The known facts of Chaucer's life are fragmentary and are based almost

entirely on official records. He was born in London between 1340 and

1344, the son of John Chaucer, a vintner. In 1357 he was a page in the

household of Prince Lionel, later duke of Clarence, whom he served for

many years. In 1359–60 he was with the army of Edward III in France,

where he was captured by the French but ransomed.

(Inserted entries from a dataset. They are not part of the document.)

DFT results

Mg2Ge3O8 (P4_332) / r²SCAN / volume: 10.8 Å³ per atom
mercury beryllium telluride Hg2BeTe3 (Cc) / r2SCAN+rVV10 / volume: 29.9 Å³ per atom
zirconium aluminum carbide Zr3Al4C6 (R-3m) / r²SCAN / volume: 12.2 Å³ per atom [observed: Zr3Al4C6 (R3m): volume 11.97 Å³/atom (diffraction)]
intermetallic HfPt4Zn3 (Pmma) / r²SCAN / volume: 15.2 Å³ per atom
Ge2Te3 (C2/m) / r2SCAN+rVV10 / volume: 35.3 Å³ per atom
marcasite ruthenium diphosphide / HSE / volume: 14.3 Å³ per atom [observed: volume 14.42 Å³/atom (diffraction)]
bismuth magnesium oxide BiMg2O4 (C2/m) / r²SCAN / volume: 12.8 Å³ per atom
actinium gallium oxide AcGaO3 (Pm-3m) / HSE / volume: 12.2 Å³ per atom
chromium iridium nitride Cr3IrN (Pm-3m) / r²SCAN / volume: 11.7 Å³ per atom
sodium lanthanum oxide Na3LaO3 (Pm-3m) / HSE / volume: 16.4 Å³ per atom
Bi4Sb3Te (Pm) / vdW-DF-cx / volume: 32.1 Å³ per atom
PbCuAsO4 (P2/c) / HSE06+D3 / volume: 15.9 Å³ per atom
Calculated properties

compound  space group  theory  shear modulus G [GPa]  elastic modulus (E) [GPa]
Sc₃MnC₄  Immm, #71  r2SCAN  132.2  314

| formula | symmetry | case | method | remark | result | measured |
|---|---|---|---|---|---|---|
| aqueous conversion of [CuI(H2O)3] (distorted tetrahedral, singlet) to [CuI(H2O)] (linear, singlet) | - | stoichiometry completed with H₂O(l) | ωB97M-V/SMD//B3LYP-D4 with no outer waters | not checked against measurements | standard Gibbs energy change at 25 °C -9.9 kJ/mol | - |
| gas-phase reaction ZnH(OtBu) → Zn + tBuOH | - | - | r2SCAN-D4//PBE0-D3(BJ) | not checked against measurements | activation enthalpy at 298 K (one step) 248.4 kJ/mol | - |
| Rh₈Ca₃B₆ | No. 69 | cell setting with a < b < c | r2SCAN | - | lattice constant a 5.499 Å; lattice constant b 9.724 Å; lattice constant c 17.013 Å | a = 5.5, b = 9.698, c = 17.047 Å (diffraction, on the paper's own axes) |
| amorphous HfO₂ surface with OH at an areal density of 6.7 nm⁻² | - | C atom (bonded to 3 H and N; one of 6 alike) of intact adsorbed HfCp(NMe2)3, adsorbed at a surface density of 0.84 × 10¹⁴ per cm² | PBEsol ΔSCF on r2SCAN+rVV10 geometries | not checked against measurements; one small patch, and a learned potential made the glass; at best metastable, as a reacted form is lower; a bond of the surface opens | core-level C 1s binding-energy shift (relative to C bonded to 3 H and N in gaseous HfCp(NMe2)3) -0.75 eV | - |
| hydroxylated monoclinic ZrO2(-111), with 4.5 bridging OH per nm² | - | reaction C5H7O2* + H* → Hacac at a full inhibitor layer of acetylacetone (enol) (bound by Hacac + OH* → C5H7O2* + H2O; 3.0 per nm²), 1.33 nm² cell | transition-state theory on HSE06-D3(BJ)//r2SCAN+rVV10 | r2SCAN+rVV10 missed its lab check on layers' densities and losses; a higher saddle may lie on the way; from a constrained structure, not a true saddle; with estimated vibrations | Arrhenius activation energy of the forward reaction (250 °C) 2.78 eV; log10 of the rate constant of the forward reaction in s⁻¹ (250 °C) -13.3 | - |
| Rh | No. 225 | freestanding 0.76 nm thick membrane with (100) surface orientation, made, 4-atomic-layer slab, ordered F adsorption on the top side at a coverage of 6.9 × 10¹⁴ atoms/cm², conduction along [011] at 300 K | PBEsol on rescaled r2SCAN geometries | not checked against measurements; functionals differ widely on its moments | ballistic conductance per width (Fermi level shifted by -0.2 eV) 16.9 G₀/nm; ballistic conductance per width (Fermi level shifted by -0.1 eV) 15.8 G₀/nm; ballistic conductance per width (Fermi level shifted by +0.1 eV) 11.8 G₀/nm; ballistic conductance per width (Fermi level shifted by +0.2 eV) 11.3 G₀/nm | - |
| dried a-SiO₂ with strained, exposed Si sites and 1.4 free OH/nm² | - | reaction SiCl4 → SiCl3* + Cl* (opening one of the surface's Si-O bonds), surface cell area 1.45 nm² | r2SCAN+rVV10 | one patch of a glass that a learned potential made; the slab has a lower form | Bader charge of the reacting O atom at the transition state -1.65 e; Bader charge of the reacting Cl atom at the transition state -0.75 e | - |
| the gas-phase dissociative ionization e⁻ + SiMe2(OSiMe3)2 → CH3Si(O)(CH3)OSi(CH3)3⁺ (rearranged) + SiMe3 + 2 e⁻ | - | parent molecule: octamethyltrisiloxane | r2SCAN-D4//ωB97X-D3(BJ) | not checked against measurements | thermochemical threshold energy at 0 K 11.50 eV | - |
| Crystal | Space group | Theory | Remark | Result |
|---|---|---|---|---|
| I41/amd YSi2(001) on P42/nmc HfO2(001) | - | r2SCAN+rVV10 with HSE06 band edges | this method failed a lab check: a barrier's change between two metals on one substrate | n-type Schottky barrier 1.44 eV; p-type Schottky barrier 4.87 eV |
| cubic CoCr2O4 (100) on top of spinel ZnCr2O4 (100) | - | r2SCAN+rVV10 | - | work of separation W_sep 5.93 J/m²; shortest interfacial contact distance 1.98 Å; interfacial dipole energy -0.648 eV |
| Pna21 BiInO3(100) on Pnma Sb2Se3(100) | - | r2SCAN+rVV10 | - | work of separation W_sep 0.566 J/m²; shortest interfacial contact distance 2.09 Å; interfacial dipole energy 0.0786 eV |
| cubic RbAu (110) on top of cubic Si (111) | - | r2SCAN+rVV10 | - | shortest interfacial contact distance 2.41 Å |
| orthorhombic RuSb2 (110)/trigonal Si3N4 (10-10) heterojunction | - | r2SCAN+rVV10 with HSE06 band edges | - | valence band offset of RuSb2 with respect to Si3N4 1.62 eV; conduction band offset of RuSb2 with respect to Si3N4 -4.01 eV |
| P21/c Sr2B2O5(100) on I-42d CuGaS2(101) | - | r2SCAN+rVV10 | - | work of separation W_sep 1.24 J/m²; shortest interfacial contact distance 1.88 Å; interfacial dipole energy -2.85 eV |
| CuGeAs2 | I-42d | DFT (r2SCAN) | - | average volume per atom 21.2 Å^3/atom |
| 4H SiC (0001)A on top of hexagonal MoTe2 (0001) | - | r2SCAN+rVV10 | - | work of separation W_sep 0.680 J/m²; shortest interfacial contact distance 2.12 Å; interfacial dipole energy 0.647 eV |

According to DFT-HSE06, oxygen replacing nitrogen (O_N) in h-BN in P6_3/mmc, no. 194 (at the measured lattice, charge 0, spin 1/2, about Cs symmetry, nucleus: B with 2 N at 1.47 Å and 1 O at 1.61 Å, with the most spin) has a ¹¹B nuclear quadrupole coupling eQV_zz/h of 2.71 MHz, an EFG asymmetry parameter η of 0.10, an atomic spin population (Voronoi partitioning) of 0.612 electrons, an atomic s spin population ρs (PAW sphere) of 0.074 electrons and a net p-electron spin within the atom's projector augmented-wave sphere of 0.262 electrons.
At the DFT-HSE06 level, boron replacing silicon next to boron replacing silicon (B_Si–B_Si) in beta-Si3N4 in P6_3/m, no. 176 (charge -1, spin 1/2, about Cs symmetry, nucleus: B with 4 N at 1.56 to 1.73 Å, part of the defect, 1.73 Å from the atom with the most spin) shows a ¹¹B nuclear quadrupole coupling eQV_zz/h of 0.82 MHz, an EFG asymmetry parameter η of 0.48, an atomic spin population (Voronoi partitioning) of -0.011 electrons, an atomic s spin population ρs (PAW sphere) of -0.004 electrons and a net p-electron spin within the atom's projector augmented-wave sphere of -0.013 electrons.
According to DFT-HSE06, boron replacing gallium next to boron replacing gallium (B_Ga–B_Ga) in wurtzite GaN in P6_3mc, no. 186 (charge +1, spin 1/2, about C1 symmetry, nucleus: B with 3 N at 1.52 to 1.53 Å, part of the defect, 2.92 Å from the atom with the most spin) has a ¹¹B nuclear quadrupole coupling eQV_zz/h of 3.64 MHz, an EFG asymmetry parameter η of 0.02, an atomic spin population (Voronoi partitioning) of 0.002 electrons and a net p-electron spin within the atom's projector augmented-wave sphere of -0.003 electrons.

First-principles data

Compound	Space group	Case	Theory	Photon energy at α = 1 × 10⁴ cm⁻¹ including spin-orbit coupling (SOC) [eV]
trigonal Ga₄Ge₂As₄H₅BrCl₄	#156	gap: HSE06, wavelength: 589, thickness: 500	r²SCAN with spin-orbit coupling, by independent particles and with the shift to HSE06's gap, where absorption reaches 1 per μm	1.45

First-principles data

Hg3BeS4 [I-42m]
functional: r²SCAN shifted to the HSE06 gap
calculated E_onset − Eg: 0.03 eV
direct absorption onset at α = 10 μm⁻¹: 2.72 eV
direct contribution to the absorption coefficient at 589 nm: 6.5 per μm
maximum theoretical PV efficiency for a 0.5-micrometer-thick absorber (direct absorption only): 31.7 %

CsGdMnO3 [Cmcm, orthorhombic]
functional: r²SCAN+U
occupation n_5p per Cs atom: 5.9
mean energy of the filled cesium 5p states measured from the valence band edge: -8.94 eV
occupation n_5d per Gd atom: 1.3
mean energy of the filled gadolinium 5d states measured from the valence band edge: -3.53 eV
occupation n_4f per Gd atom: 7.1
mean energy of the filled gadolinium 4f states measured from the valence band edge: -3.39 eV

## rock salt titanium(IV) carbide, +2% uniaxial strain along [111]
TM results
density of states within about 0.2 eV of the Fermi level: 0.148 states/eV per atom
energy relative to the unstrained cell: 4.847 meV/atom
uniaxial stress, positive in tension: 8.414 GPa

## BaZnCu [P-6m2], on the lattice of BaAuCu
HSE06 results
density of states within about 0.2 eV of the Fermi level: 0.560 states/eV per atom
mean Fermi velocity: 6.164 10⁵ m/s

## MoVSi2C4 [P3m1, no. 156]
r²SCAN-L results
density of states within about 0.2 eV of the Fermi level: 0.452 states/eV per atom

## ZnCuAgSc [F-43m, no. 216]
r2SCAN results
density of states within about 0.2 eV of the Fermi level: 0.567 states/eV per atom
mean Fermi velocity: 5.458 10⁵ m/s
Drude plasma energy (mean over directions): 5.565 eV
resistivity times mean free path, ρλ (mean over directions): 9.720 10⁻¹⁶ Ω m²

## NiIr2Sc3 [Cmmm, no. 65]
HSE06 results
density of states within about 0.2 eV of the Fermi level: 0.365 states/eV per atom

## Sr6AsN [C2/m, no. 12]
r2SCAN results
density of states within about 0.2 eV of the Fermi level: 0.752 states/eV per atom

## Al2CuAg [Pmm2, no. 25]
WC results
density of states within about 0.2 eV of the Fermi level: 0.215 states/eV per atom
mean Fermi velocity: 7.821 10⁵ m/s

## Al5N2Sb3 [Imm2, no. 44]
PBEsol+D3(BJ) results
density of states within about 0.2 eV of the Fermi level: 0.199 states/eV per atom

## Nb2Ta2AsSb3 [Pmm2, no. 25]
MGGAC results
density of states within about 0.2 eV of the Fermi level: 0.207 states/eV per atom

## Ta6CSb [R-3]
optB88-vdW results
density of states within about 0.2 eV of the Fermi level: 0.743 states/eV per atom

## GaCuMo2 [Pmmm, no. 47], on the lattice of V2CuGa
r2SCAN results
density of states within about 0.2 eV of the Fermi level: 0.449 states/eV per atom
mean Fermi velocity: 6.192 10⁵ m/s
Drude plasma energy (mean over directions): 6.551 eV
resistivity times mean free path, ρλ (mean over directions): 8.524 10⁻¹⁶ Ω m²

## In2Cu2Ag2TiZr [P-4m2, no. 115]
r2SCAN results
density of states within about 0.2 eV of the Fermi level: 0.442 states/eV per atom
- Ru at the Σ5 (310)[001] symmetric tilt grain boundary in fcc Cu, solute coverage of 1.24 nm⁻²: DFT (PBEsol) (remark: the same calculation in r2SCAN missed its lab check) lowest segregation energy E_seg,min with respect to the most stable solute site in bulk Cu (negative if bound) -0.24 eV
Calculated properties

| Formula | Space group | System | Functional | Remark | Result |
|---|---|---|---|---|---|
| ferroelectric LiNbO3 | R3c | interstitial B | DD-RSH-CAM | a lower state may be missing; a less sure level; this method missed its lab check | trap level Et − Ev (+2/+3) 4.92 eV; trap depth Ec − Et (+2/+3) 1.37 eV |
| a-In–Ga–Zn–O with cation ratio In:Ga:Zn = 10:1:1 | - | In atom (bonded to 6 O; 3.63 Å from the defect) at interstitial H (charge +1; as a hydroxyl; nearest metals In at 2.5 Å, In at 2.6 Å, Zn at 2.8 Å, In at 3.1 Å and Ga at 3.3 Å) | HSE06 on r²SCAN geometries | such values missed their lab check, which had only other elements; a learned potential made the glass | C_Q(¹¹⁵In) 216 MHz |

Task: estimate the HISS result for gold at an interstitial site (Auᵢ) in monoclinic HfO₂ (P2₁/c, #14) (net spin 0 μB at charge +3 and 1 μB at charge +2) (remark: one charge is never the lowest (negative U); the host also self-traps holes; such values missed their lab check).
Answer: PL FWHM (0 K, hole capture, initial charge +2) 0.61 eV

Calculated properties

Calculations on TaTlCl6 [C2/c] with r²SCAN+rVV10 yield a theoretical least direct gap of 2.99 eV.
Calculations on K5(NO2)(OH)4 [P1] with HSE06+D3 yield a theoretical least direct gap of 4.22 eV, a density of 2.22 g/cm³ and an energy above competing phases of 25 meV/atom.
With hybrid DFT (HSE06), we obtain for ZrSeS2 [P2_1/m] a theoretical least direct gap of 1.77 eV.
With DFT (r2SCAN), we obtain for PbBiAuF8 [I-4] a theoretical least direct gap of 2.01 eV.
Calculations on Li2BH4Br [Pna2_1] with hybrid DFT (HSE06) yield a theoretical least direct gap of 7.27 eV.
With hybrid DFT (HSE06), we obtain for ZrI2 [R3m] a theoretical least direct gap of 1.63 eV. In experiments on ZrI2 (α (β-MoTe2 type), P21/m), the band gap is 0.1 eV (approximate, electrical).
Calculations on Li2SiF6 [P312] with hybrid DFT (HSE06) yield a theoretical least direct gap of 11.06 eV.
With hybrid DFT (HSE06), we obtain for NbLaO4 [I4_1/amd] a theoretical least direct gap of 5.84 eV. In experiments on NbLaO4 (monoclinic fergusonite, C2/c), the band gap is 4.35 eV (powder, UV-vis diffuse reflectance).
Calculations on O3-RhNaO2 with hybrid DFT (HSE06) yield a theoretical least direct gap of 3.34 eV. Measurements on it find a band gap of 1.8 eV (298 K, UV-vis diffuse reflectance).
Calculations on Ga4MgN4 [R3m] with hybrid DFT (HSE06) yield a theoretical least direct gap of 2.56 eV, a density of 5.73 g/cm³ and an energy above competing phases of 59 meV/atom.
With hybrid DFT (HSE06), we obtain for CsIrF6 [R-3] a theoretical least direct gap of 2.02 eV and a theoretical band gap with spin-orbit coupling of 1.94 eV.
With hybrid DFT (HSE06), we obtain for Ga3CuAs2Se2 [P-4m2] a theoretical least direct gap of 0.94 eV, a density of 5.34 g/cm³ and an energy above competing phases of 10 meV/atom.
Calculated properties

AlBiO<sub>3</sub> [C2/m]
functional: PBEsol
Voigt–Reuss–Hill shear modulus: 38.32 GPa
Hill Young's modulus E<sub>H</sub>: 102.8 GPa
polycrystalline Poisson's ratio ν (Hill average): 0.342
longitudinal wave velocity of the polycrystalline aggregate: 4.519 km s⁻¹
v<sub>t</sub> (polycrystal): 2.215 km s⁻¹

MgPd<sub>3</sub>Cu<sub>2</sub> [P-3m1]
functional: PBEsol
formation energy per atom: -0.36 eV atom⁻¹

Lu<sub>2</sub>Pd<sub>3</sub>ZnSi<sub>4</sub> [P-4m2]
functional: HSE06
calculated VBM–CBM gap: 0.00 eV

CO<sub>2</sub> [R-3c], at 1 GPa
functional: HSE06+D3
lattice parameter along the a axis: 9.741 angstrom
c-axis length: 12.02 angstrom
crystallographic density D<sub>x</sub>: 1.775 g/cm³
mean nearest-neighbour (NN) spacing: 1.161 angstrom
lab value: CO2 (solid, Pa-3) at ambient pressure: density = 1.594 g/cm³ (173 K)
First-principles data

monoclinic BaWN3 (P21/c) | DD-RSH-CAM with spin-orbit coupling | calculated band gap: 2.43 eV
trigonal K3BrCl2 (P-3m1) | HSE | calculated band gap: 5.80 eV
hexagonal gallium iodate (P63) | HSE | calculated band gap: 4.89 eV [experimental value: optical gap = 3.94 eV (at an unstated temperature, by optical measurement)]
monoclinic Sr7Al12HfO24Se2 (Cm) | HSE | calculated band gap: 2.03 eV
Al4Se3 (Pnnm) | HSE | calculated band gap: 0.66 eV
orthorhombic CdGaSbTe (Pmn21) | HSE | calculated band gap: 0.95 eV
Pb3Ti2O7 (I4/mmm) | HSE | calculated band gap: 2.59 eV
triclinic Ag16Be8Si8Te31Se (P1) | HSEsol | calculated band gap: 1.71 eV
Calculations on Pb₃HgSe₂Te₂ (Amm2) with mBJ yield an onset of strong absorption (10 per μm) of 1.607 eV, a reflectance at 589 nm of 48.55 %, a refractive index at 589 nm of 4.869, an extinction coefficient at 589 nm of 1.847, a refractive index at 193 nm of 1.277 and an extinction coefficient at 193 nm of 1.599.

With PBEsol, we obtain for Sr2CuF6 (Cmce) (-0.5% uniaxial strain along [100]) a theoretical band gap of 1.35 eV.

Measurements on unstrained CdIn2S4 (Fd-3m) find a hole mass of 0.3 m_e. With rSCAN, we obtain for CdIn2S4 (R-3m) (on the lattice of CdBi2S4) a hole mass (harmonic mean over directions) of 1.298 m_e.

With N12-SX, we obtain for ordered PbS₀.₂₅Se₀.₂₅Te₀.₅ (Imma) (Imma ordering, 62% unlike pairs) (remark: doubtful: it includes the strain energy of another functional's geometry) an energy relative to the Cmmm order of -9.658 meV/atom.

With SevenNet-0 (machine-learned potential), we obtain for InGaAlSb₃ (Cm) (uniaxial strain ε = -3% along [001]) a lowest optical phonon at the zone centre (negative if imaginary) of 49.39 cm⁻¹.

With PET-OMat-S (machine-learned potential), we obtain for Nb₂Ru₃Sn₂ (R3m) an energy of formation of -0.27 eV per atom.

Calculations on HgCd₂SSe₂ (Cm) with HSE06 yield a theoretical smallest direct gap of 1.027 eV, a hole mass (harmonic mean over directions) of 0.229 m_e, a shear modulus (Hill average) of 17.12 GPa, a Young's modulus (Hill average) of 46.39 GPa, a Poisson's ratio (Hill average) of 0.355 and a longitudinal speed of sound in a polycrystal of 3.530 km/s.

With SevenNet-l3i5 (machine-learned potential), we obtain for PtAgF₆ (P3̄1c) a shear modulus (Hill average) of 8.53 GPa, a Young's modulus (Hill average) of 22.70 GPa, an energy relative to the R-3 structure of -0.22 meV/atom, a Poisson's ratio (Hill average) of 0.331, a longitudinal speed of sound in a polycrystal of 2.415 km/s and a transverse speed of sound in a polycrystal of 1.214 km/s.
MgNi4P2 in P42/mnm, neutral Ni-on-Mg antisite, 28-atom cell; PBEsol; density of states within about 0.4 eV of the Fermi level 0.560 states/eV per atom
chalcopyrite CdSiAs2 in I-42d, Ge substituting for Cd, 1 in 10; r²SCAN; theoretical widest gap near the Fermi level 0.457 eV; theoretical gap between filled and empty levels 0.457 eV; vs measured: undoped CdSiAs2 (I-42d): band gap 1.6 eV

DFT results

crystal & space group & system & functional & remark & result & measured \\
\hline
CoSi2 & P6/mmm & at 4 GPa & GFN1-xTB (tight binding) & - & relative enthalpy ΔH vs. the P$\bar{3}$m1 polymorph 291.9 meV atom⁻¹ & - \\
ZnO & F-43m & - & r2SCAN+D3(BJ) & doubtful: it includes the strain energy of another functional's geometry & E − E$_{WZ}$ 8.70 meV atom⁻¹ & - \\
HgCdPCl & Pmm2, no. 25 & +1.2% biaxial strain in the (010) plane & MACE-MPA-0 (machine-learned potential) & - & volume 30.0 Å³ per atom & - \\
ZnCd$_4$Te$_5$ & Cm, no. 8 & -1.5% biaxial strain in the (001) plane & PBEsol & - & reciprocal of the direction-averaged inverse hole effective mass 0.150 mₑ; strain energy per atom 2.827 meV atom⁻¹; average in-plane stress (tensile positive) -0.879 GPa & - \\
GaIn$_2$As$_2$Sb & P3m1, no. 156 & +1.8% shear strain between [1-100] and [0001] & LDA & - & density of electronic states g(E) within roughly 0.2 eV on either side of the Fermi level 0.070 states/eV per atom & - \\
GeSiO$_4$ & Cm, no. 8 & Cm order with 75% unlike pairs & MACE-MPA-0 (machine-learned potential) & - & volume 19.3 Å³ per atom & - \\
Ag$_3$SCl & R3, no. 146 & - & PBEsol & - & CBM effective mass 0.24 mₑ & - \\
ZrSb$_2$ & Fddd, no. 70 & -1.5% biaxial strain in the (100) plane & PBE & - & volume 23.1 Å³ per atom & unstrained ZrSb2 (Pnnm): volume 24.13 Å³/atom (diffraction) \\
SnTiSr$_2$O$_6$ & P4/mmm, no. 123 & at 2.5 GPa & PBEsol & - & a 5.596 angstrom; unit-cell parameter c 3.974 angstrom; density 5.841 g/cm³; average nearest-neighbor distance 2.120 angstrom & - \\
BVO$_4$ & I$\bar{4}$, no. 82 & +0.8% uniaxial strain along [110] & PBEsol & - & volume 15.2 Å³ per atom & - \\
InNi$_4$Mn$_2$Sb & R$\bar{3}$m, no. 166 & +1% biaxial strain in the (0001) plane & PBE & - & strain perpendicular to the (0001) plane -0.655 % & - \\
Al$_2$PBi & R3m, no. 160 & - & PBEsol & - & total DOS at the Fermi energy 0.032 states/eV per atom & - \\
PbZnNi$_2$ & Fm$\bar{3}$m, no. 225 & - & PET-OMat-S (machine-learned potential) & without LO-TO splitting & highest-frequency Γ mode without LO–TO splitting 163 1/cm & - \\
InLiNCl & R3m, no. 160 & - & PBE+D3(BJ) & - & enthalpy of formation -0.72 eV/atom & - \\
h-BN & P6$_3$/mmc, no. 194 & at 1.5 GPa & GW (G₀W₀@PBE) & - & calculated min. direct gap 4.909 eV & BN (hexagonal (h-BN), P63/mmc): smallest direct gap 6.4 eV (film, 300 K, photocurrent spectroscopy) \\
SnSSe & - & two-dimensional (2D) nanosheet & r2SCAN & doubtful & conduction band minimum below the vacuum level 5.36 eV & - \\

| Crystal | Symmetry | Functional | Result |
|---|---|---|---|
| AlGa$_4$N$_4$P | No. 8 | DFT-r2SCAN | mean nearest-neighbour (NN) distance of aluminum for a coordination number of 2 1.910 Å; mean nearest-neighbour (NN) distance of gallium for a coordination number of 2 1.976 Å |
| AgAlSTe | Cc | DFT-r2SCAN | mean nearest-neighbour (NN) distance of aluminum for a coordination number of 2 2.282 Å |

{"formula": "Al2 Ga1 Sb3", "sg": "Imm2", "case": "+2.25% strain along [010], no Poisson relaxation", "xc": "HSE06@PBE", "computed direct band gap [eV]": 1.391}
{"formula": "Al1 Sb1", "sg": "Pa3̄", "xc": "DFT (PBEsol)", "VRH shear modulus G [GPa]": 30.17, "aggregate Young's modulus Y (VRH) [GPa]": 76.27, "elastic stiffness c11 [GPa]": 91.00, "elastic stiffness c12 [GPa]": 35.24, "elastic stiffness c44 [GPa]": 31.81, "Voigt-Reuss-Hill Poisson ratio ν_VRH": 0.264, "expt.": "Al1 Sb1 (F-43m): shear modulus 31.9 GPa; Al1 Sb1 (zincblende, F-43m): Young's modulus 79.4 GPa (isotropic polycrystal average), Poisson's ratio 0.33"}
{"formula": "Ge1 In2 S1 Te3", "case": "isolated sheet", "xc": "DFT (LDA)", "mean NN distance [Å]": 2.760, "distance between the outermost atomic planes [Å]": 9.945, "lattice constant a [Å]": 4.022, "mean first-shell distance at the In site [Å]": 2.828}
{"formula": "Fe7 W1", "sg": "Im3̄m", "case": "+0.75% shear deformation between [110] and [001]", "xc": "PW91", "magnetization M [Bohr magnetons per atom]": 1.7}
{"formula": "Co3 Ge3 Pt1 Si1", "sg": "Pm", "xc": "DFT (PBEsol)", "volumetric mass density [g cm⁻³]": 9.684, "mean NN distance [Å]": 2.326, "lattice constant a [Å]": 5.306, "unit cell dimension b [Å]": 3.301, "c [Å]": 6.050, "interaxial angle β in the conventional cell [degrees]": 90.67}
{"formula": "Cu2 Mo1 Na2 O6", "sg": "C2", "xc": "DFT (PBEsol)", "V/N [Å³/atom]": 12}
{"formula": "BaSr2Hf3O9", "sg": "P-3m1", "xc": "DFT (PBEsol)", "electron band mass [m_0]": 0.46}
{"formula": "Si2 Ta1 Ti1", "sg": "Cmmm", "xc": "DFT (PBE)", "VRH shear modulus G [GPa]": 72.96, "aggregate Young's modulus Y (VRH) [GPa]": 188.8}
At the HSE06 level, Zn4In2AsPN8 [Pm, no. 6] (remark: doubtful: it includes the strain energy of another functional's geometry) shows an energy of mixing ΔE_mix (reference states: Zn2InPN4 and Zn2InAsN4, both in space group Pmn21) of 4.594 meV per atom.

Computed values

r2SCAN gives orthorhombic Nb2Bi2PbO9 an energy of formation of -2.17 eV/atom.
r2SCAN gives ScNd2Si2 (space group #127) an energy of formation of -0.78 eV/atom.
r2SCAN predicts that monoclinic La2SiO5 has an energy of formation of -3.60 eV/atom.
r2SCAN gives Ti2BaO5 (space group #5) an energy of formation of -3.39 eV/atom.
r2SCAN predicts that Ga3Ni4Ge (space group #146) has an energy of formation of -0.36 eV/atom.
r2SCAN gives AlBaGe (space group #187) an energy of formation of -0.57 eV/atom.
r2SCAN gives PrCuAl3 (space group I4mm) an energy of formation of -0.51 eV/atom.
r2SCAN gives Fe3Pd4 (space group C2/m) an energy of formation of -0.11 eV/atom.
r2SCAN predicts that Hf3CoSi3 (space group C2/m) has an energy of formation of -0.85 eV/atom.
r2SCAN predicts that TiHfBa2O6 (space group #99) has an energy of formation of -3.55 eV/atom.
r2SCAN gives RbOs2O6 (space group Fd-3m) an energy of formation of -1.34 eV/atom.
r2SCAN predicts that InS (space group #58) has an energy of formation of -0.70 eV/atom. In experiments on it, the formation enthalpy is -138.1 kJ/mol (298.15 K).
r2SCAN predicts that Al5Mg3 (space group #164) (treated as non-magnetic) has an energy of formation of 0.03 eV/atom.
r2SCAN gives Al6TaHf (space group #123) an energy of formation of -0.40 eV/atom.
r2SCAN gives HfCaSi2O7 (space group #5) an energy of formation of -3.37 eV/atom.
r2SCAN gives Sn2CdBeP4 (space group #82) an energy of formation of -0.21 eV/atom.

{"compound": "MnPt3Se8", "space_group": "C2/m", "method": "hybrid DFT (HSE06)", "calculated E_gap [eV]": 0.00}
{"compound": "Ag8SbP2", "space_group": "C2/m", "system": "fixed Pd8SbP2 cell", "method": "hybrid DFT (HSE06)", "calculated E_gap [eV]": 0.00}
{"compound": "C6F4I2", "space_group": "P21/c", "system": "+1% biaxial strain in the (001) plane", "method": "DD-r2SCANH", "calculated E_gap [eV]": 5.61}
{"compound": "ScNbO4", "space_group": "Cmmm", "system": "+1.6% uniaxial strain along [100]", "method": "DFT-LDA", "calculated E_gap [eV]": 2.04, "measured": "unstrained ScNbO4 (monoclinic wolframite-type, P2/c): band gap 4.8 eV (powder, UV-vis diffuse reflectance)"}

By 1366 he had married Philippa Roet, who was probably the sister of

John of Gaunt's third wife; she was a lady-in-waiting to Edward III's

queen. During the years 1370 to 1378, Chaucer was frequently employed on

diplomatic missions to the Continent, visiting Italy in 1372–73 and in

1378. From 1374 on he held a number of official positions, among them

comptroller of customs on furs, skins, and hides for the port of London

(1374–86) and clerk of the king's works (1389–91). The official date of

Chaucer's death is Oct. 25, 1400. He was buried in Westminster Abbey.


Early Works


Chaucer's literary activity is often divided into three periods. The

first period includes his early work (to 1370), which is based largely

on French models, especially the Roman de la Rose and the poems of

Guillaume de Machaut. Chaucer's chief works during this time are the

Book of the Duchess, an allegorical lament written in 1369 on the death

of Blanche, wife of John of Gaunt, and a partial translation of the

Roman de la Rose.


Italian Period


Chaucer's second period (up to c.1387) is called his Italian period

because during this time his works were modeled primarily on Dante and

Boccaccio. Major works of the second period include The House of Fame,

recounting the adventures of Aeneas after the fall of Troy; The

Parliament of Fowls, which tells of the mating of fowls on St.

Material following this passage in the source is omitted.